PROBLEM STATEMENT.
Lines to be reproduced exactly: the one that holds "Material | E_g (eV) |" and all those after it through the end of the data. Include no others.

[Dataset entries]
+ + + + +
Values from experiment

compound, source, band gap [eV]
BiBrO, lab-measured, 2.92
Ge0.3Pb0.7Se, lab-measured, 0.4
KBi3S5, lab-measured, 1.21
Cd0.99Ga0.01Sb0.01Te0.99, lab-measured, 1.35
compound & method & microindentation hardness [kgf/mm²] \\
\hline
Ni (film, deposited at 329 °C, grain size 12.7 um, 298 K) & experiment & 104 \\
manganese metavanadate
Gap: 1.31 eV

copper(II) orthovanadate
Gap: 2.0 eV

vanadium(III) iodide
Gap: 0.7 eV

GaV₄Se₈
Gap: 0.17 eV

| Material | E_g (eV) |
|---|---|
| Cr2Ge2Te6 | 0.6 |
| CrSBr | 1.5 |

The energy gap of BaCeCuS₃ is 1.8 eV. For EuCu₂SiS₄, the energy gap is around 2.36 eV. LaCu₆ is metallic, so its energy gap is 0 eV. Consider CuBi₂O₄, which has an energy gap of around 1.75 eV. The valence and conduction bands of Cu₂GeSe₃ are separated by 0.78 eV. For CuSSe, the energy gap is zero. CsCu₂Br₃ possesses an energy gap of about 3.89 eV. The accepted value for the energy gap of Cu1.95Zn1.1Sn0.96Se4 is 1.01 eV. CuTe₂ is a metallic conductor, and has no energy gap. $E_g$(CuAlS₂) = 3.5 eV.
+ + + + +
SOLUTION FOR THIS TASK.
| Material | E_g (eV) |
|---|---|
| Cr2Ge2Te6 | 0.6 |
| CrSBr | 1.5 |

The energy gap of BaCeCuS₃ is 1.8 eV. For EuCu₂SiS₄, the energy gap is around 2.36 eV. LaCu₆ is metallic, so its energy gap is 0 eV. Consider CuBi₂O₄, which has an energy gap of around 1.75 eV. The valence and conduction bands of Cu₂GeSe₃ are separated by 0.78 eV. For CuSSe, the energy gap is zero. CsCu₂Br₃ possesses an energy gap of about 3.89 eV. The accepted value for the energy gap of Cu1.95Zn1.1Sn0.96Se4 is 1.01 eV. CuTe₂ is a metallic conductor, and has no energy gap. $E_g$(CuAlS₂) = 3.5 eV.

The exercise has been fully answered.